Pleasing others and going out of your way to be nice to others seems very commendable and respectable and it is but only in moderation.
You may be asking, how do I know that I’m a people pleaser?
I’m glad you asked!
You are a people pleaser if you don’t take time for yourself, you rarely say no to people, you back down from arguments or confrontation, people expect you not to express how you feel.
Being a people pleaser will never truly make you happy, you will never have your needs met. This behavior will cause you to not only burn out but it will also cause you bitterness and resentment. This is a pattern you created for yourself due to fear, a lack of self worth and craving acceptance.
You never say no to others, the thought of disappointing someone seems like a curse worse than death and you should receive an award for being the best at putting yourself last on your own list.
The problem occurs when you’re so focused on other people and desperately trying to make them like you that you don’t take the time to focus on you, your happiness or your needs in your relationships.

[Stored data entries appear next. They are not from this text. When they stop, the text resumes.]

| Crystal | Space group | Theory | Result |
|---|---|---|---|
| SiGa3 | Pm-3m | ML-r²SCAN | intensity reflection coefficient at 633 nm 89.0 % |
| dirubidium chromate | Pnma | ML-r²SCAN | ω_max 975 cm^-1 |
| SrRa5O6 | C2/m | ML-r²SCAN | average volume per atom 22.1 Å3/atom |
| Al10HfSr | Pmmm | ML-r²SCAN | ε1 at 633 nm -12.0 |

ML-r²SCAN+U predicts that Na8Mn5Sn2O17 [No. 3] has an average phonon frequency ⟨ω⟩ of 342 cm⁻¹.
ML-r²SCAN+U gives LaTiNbO6 [No. 149] an average phonon frequency ⟨ω⟩ of 350 cm⁻¹.
ML-r²SCAN gives BCl [Pa-3] an average phonon frequency ⟨ω⟩ of 454 cm⁻¹.
ML-r²SCAN predicts that Sr2WO4 [No. 70] has an average phonon frequency ⟨ω⟩ of 290 cm⁻¹.
ML-r²SCAN gives Y2MgO4 [No. 227] an average phonon frequency ⟨ω⟩ of 328 cm⁻¹.
ML-r²SCAN predicts that strontium nitride chloride [No. 111] has an average phonon frequency ⟨ω⟩ of 179 cm⁻¹.
ML-r²SCAN gives sodium tetrafluoroaurate [No. 140] an average phonon frequency ⟨ω⟩ of 259 cm⁻¹.
ML-r²SCAN predicts that In3Ge3Pt9Rh7 [Pm-3m] has an average phonon frequency ⟨ω⟩ of 135 cm⁻¹.
ML-r²SCAN+rVV10 gives BiLaSe3 [No. 11] an average phonon frequency ⟨ω⟩ of 108 cm⁻¹.
ML-r²SCAN gives LiMo(PO4)2 [No. 12] an average phonon frequency ⟨ω⟩ of 495 cm⁻¹.
ML-r²SCAN predicts that GeGa4P4Se [No. 160] has an average phonon frequency ⟨ω⟩ of 228 cm⁻¹.
ML-r²SCAN+rVV10 gives FrCs7Sn4Br21Cl3 [No. 1] an average phonon frequency ⟨ω⟩ of 97 cm⁻¹.
ML-r²SCAN gives La2MnO4 [No. 130] an average phonon frequency ⟨ω⟩ of 263 cm⁻¹.
ML-r²SCAN predicts that La3NiAlO7 [No. 173] has an average phonon frequency ⟨ω⟩ of 318 cm⁻¹.
ML-r²SCAN gives Sr3LaRhO6 [R-3c] an average phonon frequency ⟨ω⟩ of 270 cm⁻¹.
ML-r²SCAN gives NiIn2 [No. 225] an average phonon frequency ⟨ω⟩ of 128 cm⁻¹.
ML-r²SCAN+rVV10 gives NaY2O3F [P21/m] an average phonon frequency ⟨ω⟩ of 293 cm⁻¹.
ML-r²SCAN gives Ba3Sr6B3SbAs2O9 [No. 194] an average phonon frequency ⟨ω⟩ of 325 cm⁻¹.
ML-r²SCAN+rVV10 gives SrThTe3 [No. 15] an average phonon frequency ⟨ω⟩ of 93 cm⁻¹.
ML-r²SCAN gives Sr4Tl2B2PdO12 [No. 2] an average phonon frequency ⟨ω⟩ of 368 cm⁻¹.
ML-r²SCAN gives Ho2ZnO4 [No. 62] an average phonon frequency ⟨ω⟩ of 305 cm⁻¹.
ML-r²SCAN+U gives Bi2Ni2O5 [No. 84] an average phonon frequency ⟨ω⟩ of 308 cm⁻¹.
ML-r²SCAN+rVV10 gives CdAlF4 [No. 2] an average phonon frequency ⟨ω⟩ of 310 cm⁻¹.
ML-r²SCAN+rVV10 gives Ba2MgBi2 [No. 9] an average phonon frequency ⟨ω⟩ of 96 cm⁻¹.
Formula & Theory & Unrelaxed work of separation [J/m²] \\
\hline
1L MoSSe (S side down) in contact with Rh (110) & ML-r2SCAN+rVV10 & 1.8 \\
1L ZrS$_{2}$ in contact with Ti$_{3}$C$_{2}$Cl$_{2}$ & ML-r2SCAN+rVV10 & 0.2 \\
1L PdS$_{2}$ in contact with Ni (100) & ML-r2SCAN+rVV10 & 2.7 \\
1L ZrS$_{2}$ in contact with NiAl (110) & ML-r2SCAN+rVV10 & 0.9 \\
1L WS$_{2}$ in contact with NiTe$_{2}$ & ML-r2SCAN+rVV10 & 0.3 \\
1L h-BN in contact with Ti (0001) & ML-r2SCAN+rVV10 & 1.8 \\
1L HfSe$_{2}$ in contact with PdTe$_{2}$ & ML-r2SCAN+rVV10 & 0.3 \\
1L WSSe (S side down) in contact with NbSe$_{2}$ & ML-r2SCAN+rVV10 & 0.3 \\
1L PtS$_{2}$ in contact with Y (0001) & ML-r2SCAN+rVV10 & 4.6 \\
1L BiOBr in contact with V (110) & ML-r2SCAN+rVV10 & 1.1 \\
1L BiOI in contact with Os (10$\bar{1}$0) & ML-r2SCAN+rVV10 & 0.8 \\
1L PtSe$_{2}$ in contact with Rh (111) & ML-r2SCAN+rVV10 & 1.8 \\
1L InSe in contact with HfN (100) & ML-r2SCAN+rVV10 & 2.2 \\
1L arsenene in contact with Ru (10$\bar{1}$0) & ML-r2SCAN+rVV10 & 3.6 \\
monolayer HfSe2 on Cd(10-10) & ML-r2SCAN+rVV10 & 0.4 \\
1L GeS in contact with Ru (0001) & ML-r2SCAN+rVV10 & 2.5 \\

When you try so hard pleasing others not only is there desperation that begins to happen but the people around you will lose respect for you because you aren’t standing in your truth and you aren’t showing up as a powerful, confident person.
People pleasers often end up extremely disappointed when the other person doesn’t reciprocate and meet your same expectations. You are also at a disadvantage because you don’t share your feelings or disappointment with others. So not only will the behavior not change it also means that the anger and resentment within you increases. Your feelings and thoughts will no longer be considered as important because you aren’t sharing them with others.
People pleasers often trust people quickly, sometimes too quickly. You can end up being bulldozed by others. You are susceptible to being put in manipulative and abusive situations from your romantic life, personal life and professional life.
The best way to move forward is to create balance for yourself where you are a giving, loving person but you also do for yourself, set boundaries and expect people to treat you properly.